== Work request ==
Using the records below, locate all lines containing "relaxed" and return them.
═════ Task inputs ═════
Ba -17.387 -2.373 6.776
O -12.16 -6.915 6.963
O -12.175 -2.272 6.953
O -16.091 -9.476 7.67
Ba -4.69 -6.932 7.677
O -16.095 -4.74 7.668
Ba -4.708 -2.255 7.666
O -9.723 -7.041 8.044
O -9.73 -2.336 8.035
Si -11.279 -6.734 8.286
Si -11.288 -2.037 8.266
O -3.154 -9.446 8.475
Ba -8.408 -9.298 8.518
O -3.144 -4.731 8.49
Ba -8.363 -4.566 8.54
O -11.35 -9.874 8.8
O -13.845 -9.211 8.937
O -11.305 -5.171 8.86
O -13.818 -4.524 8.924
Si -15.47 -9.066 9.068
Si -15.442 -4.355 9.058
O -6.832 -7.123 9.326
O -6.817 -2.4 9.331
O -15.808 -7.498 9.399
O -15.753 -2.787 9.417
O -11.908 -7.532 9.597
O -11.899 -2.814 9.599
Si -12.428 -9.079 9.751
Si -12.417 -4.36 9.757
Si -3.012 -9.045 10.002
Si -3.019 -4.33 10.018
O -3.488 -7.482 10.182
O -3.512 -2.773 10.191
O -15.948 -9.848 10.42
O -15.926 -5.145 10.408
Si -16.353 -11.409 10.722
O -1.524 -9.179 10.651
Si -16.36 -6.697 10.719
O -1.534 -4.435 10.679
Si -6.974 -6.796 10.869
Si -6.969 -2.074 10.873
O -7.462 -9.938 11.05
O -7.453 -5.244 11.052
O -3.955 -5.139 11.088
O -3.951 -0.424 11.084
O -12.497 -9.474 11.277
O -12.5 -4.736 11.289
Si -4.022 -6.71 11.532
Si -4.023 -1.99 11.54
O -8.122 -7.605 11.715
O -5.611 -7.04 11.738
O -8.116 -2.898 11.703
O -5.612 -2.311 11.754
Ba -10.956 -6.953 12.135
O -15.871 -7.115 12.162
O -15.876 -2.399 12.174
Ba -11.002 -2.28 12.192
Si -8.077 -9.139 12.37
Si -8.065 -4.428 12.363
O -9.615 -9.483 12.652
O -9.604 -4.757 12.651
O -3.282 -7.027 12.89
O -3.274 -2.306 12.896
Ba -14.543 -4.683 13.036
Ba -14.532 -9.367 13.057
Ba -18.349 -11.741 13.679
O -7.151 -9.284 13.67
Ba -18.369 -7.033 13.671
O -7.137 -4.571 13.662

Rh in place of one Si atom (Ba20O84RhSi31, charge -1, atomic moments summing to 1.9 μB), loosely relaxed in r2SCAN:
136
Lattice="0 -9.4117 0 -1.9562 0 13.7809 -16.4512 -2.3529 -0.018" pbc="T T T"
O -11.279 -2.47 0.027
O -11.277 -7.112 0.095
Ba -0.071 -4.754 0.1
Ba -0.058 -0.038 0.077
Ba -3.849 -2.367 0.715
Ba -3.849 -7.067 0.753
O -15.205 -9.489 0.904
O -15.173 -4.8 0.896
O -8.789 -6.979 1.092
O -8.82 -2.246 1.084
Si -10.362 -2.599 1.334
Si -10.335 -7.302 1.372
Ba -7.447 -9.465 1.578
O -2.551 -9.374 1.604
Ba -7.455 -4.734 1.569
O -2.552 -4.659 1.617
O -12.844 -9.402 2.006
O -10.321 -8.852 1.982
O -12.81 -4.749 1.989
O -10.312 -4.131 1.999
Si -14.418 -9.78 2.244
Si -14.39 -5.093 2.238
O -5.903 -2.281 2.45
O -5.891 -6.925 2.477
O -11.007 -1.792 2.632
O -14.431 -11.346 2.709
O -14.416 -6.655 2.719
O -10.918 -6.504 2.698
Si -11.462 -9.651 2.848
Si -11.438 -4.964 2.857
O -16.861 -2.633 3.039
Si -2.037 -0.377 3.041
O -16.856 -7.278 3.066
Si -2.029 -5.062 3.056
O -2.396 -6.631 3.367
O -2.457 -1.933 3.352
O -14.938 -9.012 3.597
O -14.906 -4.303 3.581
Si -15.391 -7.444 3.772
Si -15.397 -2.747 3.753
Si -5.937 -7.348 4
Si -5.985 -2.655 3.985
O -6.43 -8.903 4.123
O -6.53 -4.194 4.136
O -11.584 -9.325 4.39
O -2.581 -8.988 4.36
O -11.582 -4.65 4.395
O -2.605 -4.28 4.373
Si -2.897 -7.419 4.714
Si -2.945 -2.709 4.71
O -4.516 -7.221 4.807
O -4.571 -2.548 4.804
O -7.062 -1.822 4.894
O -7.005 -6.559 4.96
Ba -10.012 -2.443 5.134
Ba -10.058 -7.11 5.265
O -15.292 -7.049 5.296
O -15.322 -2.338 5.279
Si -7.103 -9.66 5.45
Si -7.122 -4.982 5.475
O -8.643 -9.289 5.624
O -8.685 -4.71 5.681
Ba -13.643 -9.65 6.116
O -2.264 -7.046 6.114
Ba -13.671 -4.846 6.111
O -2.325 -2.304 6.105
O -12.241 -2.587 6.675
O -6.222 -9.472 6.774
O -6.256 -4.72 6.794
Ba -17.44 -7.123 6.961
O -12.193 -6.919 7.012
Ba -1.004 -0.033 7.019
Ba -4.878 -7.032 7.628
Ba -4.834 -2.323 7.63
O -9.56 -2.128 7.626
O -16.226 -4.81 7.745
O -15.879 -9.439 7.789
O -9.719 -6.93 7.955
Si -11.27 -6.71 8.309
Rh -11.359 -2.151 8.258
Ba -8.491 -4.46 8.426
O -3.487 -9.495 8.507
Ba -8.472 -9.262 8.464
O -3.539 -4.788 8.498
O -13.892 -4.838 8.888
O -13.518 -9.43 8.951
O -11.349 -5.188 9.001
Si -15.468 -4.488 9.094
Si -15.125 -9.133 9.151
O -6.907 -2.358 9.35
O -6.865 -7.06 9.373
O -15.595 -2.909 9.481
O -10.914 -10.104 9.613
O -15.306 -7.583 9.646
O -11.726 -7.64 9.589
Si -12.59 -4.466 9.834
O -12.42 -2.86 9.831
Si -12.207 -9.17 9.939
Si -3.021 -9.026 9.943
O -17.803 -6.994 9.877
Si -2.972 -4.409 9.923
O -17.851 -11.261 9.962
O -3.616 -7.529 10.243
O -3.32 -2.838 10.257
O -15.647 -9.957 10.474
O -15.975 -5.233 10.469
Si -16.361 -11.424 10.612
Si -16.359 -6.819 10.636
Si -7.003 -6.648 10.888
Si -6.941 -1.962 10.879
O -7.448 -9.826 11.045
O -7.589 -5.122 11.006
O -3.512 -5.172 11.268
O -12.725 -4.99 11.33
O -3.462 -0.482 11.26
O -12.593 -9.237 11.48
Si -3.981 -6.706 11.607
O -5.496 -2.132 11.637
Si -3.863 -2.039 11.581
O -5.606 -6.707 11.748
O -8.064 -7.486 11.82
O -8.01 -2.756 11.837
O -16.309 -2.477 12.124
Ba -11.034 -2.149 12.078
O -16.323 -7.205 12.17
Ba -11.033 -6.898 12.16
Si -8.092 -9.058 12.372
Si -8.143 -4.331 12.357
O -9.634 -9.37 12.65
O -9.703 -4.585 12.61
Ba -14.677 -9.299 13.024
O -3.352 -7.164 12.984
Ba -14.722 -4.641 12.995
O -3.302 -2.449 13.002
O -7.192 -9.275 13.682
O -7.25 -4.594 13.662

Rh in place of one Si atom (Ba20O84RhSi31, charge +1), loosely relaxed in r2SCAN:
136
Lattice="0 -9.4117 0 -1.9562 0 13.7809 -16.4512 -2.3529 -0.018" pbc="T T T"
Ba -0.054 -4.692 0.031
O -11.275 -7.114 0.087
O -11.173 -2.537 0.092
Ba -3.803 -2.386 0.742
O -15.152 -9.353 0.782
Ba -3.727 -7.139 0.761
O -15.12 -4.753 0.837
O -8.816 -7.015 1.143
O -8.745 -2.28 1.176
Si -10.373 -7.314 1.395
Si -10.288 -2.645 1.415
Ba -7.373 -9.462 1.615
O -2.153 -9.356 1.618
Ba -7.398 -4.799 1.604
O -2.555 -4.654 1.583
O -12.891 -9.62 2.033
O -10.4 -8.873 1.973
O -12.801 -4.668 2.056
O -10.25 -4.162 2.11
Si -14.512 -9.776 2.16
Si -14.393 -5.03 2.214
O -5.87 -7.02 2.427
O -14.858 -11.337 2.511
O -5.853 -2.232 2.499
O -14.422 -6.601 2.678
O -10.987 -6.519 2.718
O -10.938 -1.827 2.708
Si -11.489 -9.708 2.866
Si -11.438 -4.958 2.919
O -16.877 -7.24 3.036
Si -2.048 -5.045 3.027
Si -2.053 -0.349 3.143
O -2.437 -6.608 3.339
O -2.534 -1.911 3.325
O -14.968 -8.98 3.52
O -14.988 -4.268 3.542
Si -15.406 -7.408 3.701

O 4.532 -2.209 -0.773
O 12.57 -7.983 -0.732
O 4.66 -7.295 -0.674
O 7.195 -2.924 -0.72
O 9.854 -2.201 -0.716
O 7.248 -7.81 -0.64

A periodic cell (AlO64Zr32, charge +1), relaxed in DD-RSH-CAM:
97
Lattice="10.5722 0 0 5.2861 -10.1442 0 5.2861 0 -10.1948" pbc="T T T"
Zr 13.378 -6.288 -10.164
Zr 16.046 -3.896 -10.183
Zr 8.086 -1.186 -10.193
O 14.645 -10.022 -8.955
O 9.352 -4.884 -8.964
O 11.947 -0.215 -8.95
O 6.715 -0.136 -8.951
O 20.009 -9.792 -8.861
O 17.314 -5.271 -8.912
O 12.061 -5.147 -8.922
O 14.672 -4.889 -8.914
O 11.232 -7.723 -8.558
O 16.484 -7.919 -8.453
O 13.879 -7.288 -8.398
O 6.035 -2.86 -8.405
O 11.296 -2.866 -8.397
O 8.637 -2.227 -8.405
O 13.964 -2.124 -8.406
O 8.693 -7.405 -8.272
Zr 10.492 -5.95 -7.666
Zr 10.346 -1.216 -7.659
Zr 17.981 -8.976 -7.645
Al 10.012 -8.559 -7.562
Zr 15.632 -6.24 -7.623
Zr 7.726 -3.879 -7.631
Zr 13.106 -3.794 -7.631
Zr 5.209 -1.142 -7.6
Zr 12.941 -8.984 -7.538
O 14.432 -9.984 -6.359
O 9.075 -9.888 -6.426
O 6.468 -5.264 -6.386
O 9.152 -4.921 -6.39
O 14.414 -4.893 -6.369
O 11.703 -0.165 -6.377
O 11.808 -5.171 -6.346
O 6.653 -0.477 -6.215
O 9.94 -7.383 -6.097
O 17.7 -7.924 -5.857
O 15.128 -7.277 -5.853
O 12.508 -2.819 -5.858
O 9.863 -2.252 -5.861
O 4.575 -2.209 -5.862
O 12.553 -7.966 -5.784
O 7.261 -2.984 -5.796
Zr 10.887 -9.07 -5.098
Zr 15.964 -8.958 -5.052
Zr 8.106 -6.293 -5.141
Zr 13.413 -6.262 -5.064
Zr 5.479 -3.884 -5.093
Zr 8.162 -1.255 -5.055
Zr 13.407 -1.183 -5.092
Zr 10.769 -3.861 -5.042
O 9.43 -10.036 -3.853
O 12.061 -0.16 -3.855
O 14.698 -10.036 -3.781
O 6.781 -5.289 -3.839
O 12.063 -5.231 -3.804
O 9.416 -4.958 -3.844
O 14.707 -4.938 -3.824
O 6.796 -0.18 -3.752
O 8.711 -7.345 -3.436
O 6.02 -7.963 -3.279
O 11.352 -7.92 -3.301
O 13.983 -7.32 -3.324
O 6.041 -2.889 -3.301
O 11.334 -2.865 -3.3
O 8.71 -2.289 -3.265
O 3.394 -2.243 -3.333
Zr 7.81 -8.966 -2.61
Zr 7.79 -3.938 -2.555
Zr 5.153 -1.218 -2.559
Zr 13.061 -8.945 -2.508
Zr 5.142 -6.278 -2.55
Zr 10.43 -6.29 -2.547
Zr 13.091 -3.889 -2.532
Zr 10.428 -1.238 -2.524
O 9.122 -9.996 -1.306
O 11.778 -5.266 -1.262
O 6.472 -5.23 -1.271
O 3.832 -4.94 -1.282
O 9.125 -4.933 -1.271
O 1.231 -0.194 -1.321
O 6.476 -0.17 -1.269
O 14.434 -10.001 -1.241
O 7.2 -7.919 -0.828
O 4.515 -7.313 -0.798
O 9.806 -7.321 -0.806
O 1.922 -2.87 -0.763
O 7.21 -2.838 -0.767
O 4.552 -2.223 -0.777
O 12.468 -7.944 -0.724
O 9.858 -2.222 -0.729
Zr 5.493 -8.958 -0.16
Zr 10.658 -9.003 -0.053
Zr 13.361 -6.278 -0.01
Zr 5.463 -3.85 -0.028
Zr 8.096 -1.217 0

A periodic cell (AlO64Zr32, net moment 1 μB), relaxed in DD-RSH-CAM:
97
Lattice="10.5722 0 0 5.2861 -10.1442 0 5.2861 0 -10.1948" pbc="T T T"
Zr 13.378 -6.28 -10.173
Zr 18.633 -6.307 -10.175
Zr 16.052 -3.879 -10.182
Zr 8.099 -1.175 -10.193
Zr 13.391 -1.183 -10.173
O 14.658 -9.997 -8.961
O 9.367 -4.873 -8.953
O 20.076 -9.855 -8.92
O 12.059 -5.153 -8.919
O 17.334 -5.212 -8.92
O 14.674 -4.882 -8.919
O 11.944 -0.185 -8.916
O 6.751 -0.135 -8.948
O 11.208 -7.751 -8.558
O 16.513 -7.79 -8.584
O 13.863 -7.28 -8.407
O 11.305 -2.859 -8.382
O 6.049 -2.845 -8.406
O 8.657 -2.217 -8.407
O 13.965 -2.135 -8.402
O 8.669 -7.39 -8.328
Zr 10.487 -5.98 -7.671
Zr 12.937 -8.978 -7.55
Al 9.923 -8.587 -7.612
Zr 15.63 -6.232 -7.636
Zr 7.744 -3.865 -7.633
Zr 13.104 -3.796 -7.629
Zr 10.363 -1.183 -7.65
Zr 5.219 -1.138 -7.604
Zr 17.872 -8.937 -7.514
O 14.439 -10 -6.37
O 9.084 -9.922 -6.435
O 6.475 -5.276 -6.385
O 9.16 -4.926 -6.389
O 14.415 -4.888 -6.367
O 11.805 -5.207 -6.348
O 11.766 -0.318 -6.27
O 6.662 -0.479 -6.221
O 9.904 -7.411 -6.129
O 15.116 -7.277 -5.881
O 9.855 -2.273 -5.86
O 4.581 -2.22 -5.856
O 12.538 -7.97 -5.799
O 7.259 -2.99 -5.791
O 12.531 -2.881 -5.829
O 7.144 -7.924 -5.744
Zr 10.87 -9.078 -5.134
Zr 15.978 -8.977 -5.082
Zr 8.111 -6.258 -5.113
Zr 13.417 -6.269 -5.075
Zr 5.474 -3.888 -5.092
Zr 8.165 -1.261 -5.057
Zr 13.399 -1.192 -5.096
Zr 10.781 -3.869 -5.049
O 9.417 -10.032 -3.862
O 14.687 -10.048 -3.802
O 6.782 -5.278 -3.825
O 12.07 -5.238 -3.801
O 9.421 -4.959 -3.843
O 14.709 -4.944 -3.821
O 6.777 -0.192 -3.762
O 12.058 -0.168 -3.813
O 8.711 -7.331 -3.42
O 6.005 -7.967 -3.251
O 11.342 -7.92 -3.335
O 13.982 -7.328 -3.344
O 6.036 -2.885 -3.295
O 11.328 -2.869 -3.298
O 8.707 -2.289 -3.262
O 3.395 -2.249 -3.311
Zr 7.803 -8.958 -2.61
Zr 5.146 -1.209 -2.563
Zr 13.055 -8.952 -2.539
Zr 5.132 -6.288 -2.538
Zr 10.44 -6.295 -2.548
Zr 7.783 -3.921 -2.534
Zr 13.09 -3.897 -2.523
═════
== Output ==
Rh in place of one Si atom (Ba20O84RhSi31, charge -1, atomic moments summing to 1.9 μB), loosely relaxed in r2SCAN:
Rh in place of one Si atom (Ba20O84RhSi31, charge +1), loosely relaxed in r2SCAN:
A periodic cell (AlO64Zr32, charge +1), relaxed in DD-RSH-CAM:
A periodic cell (AlO64Zr32, net moment 1 μB), relaxed in DD-RSH-CAM:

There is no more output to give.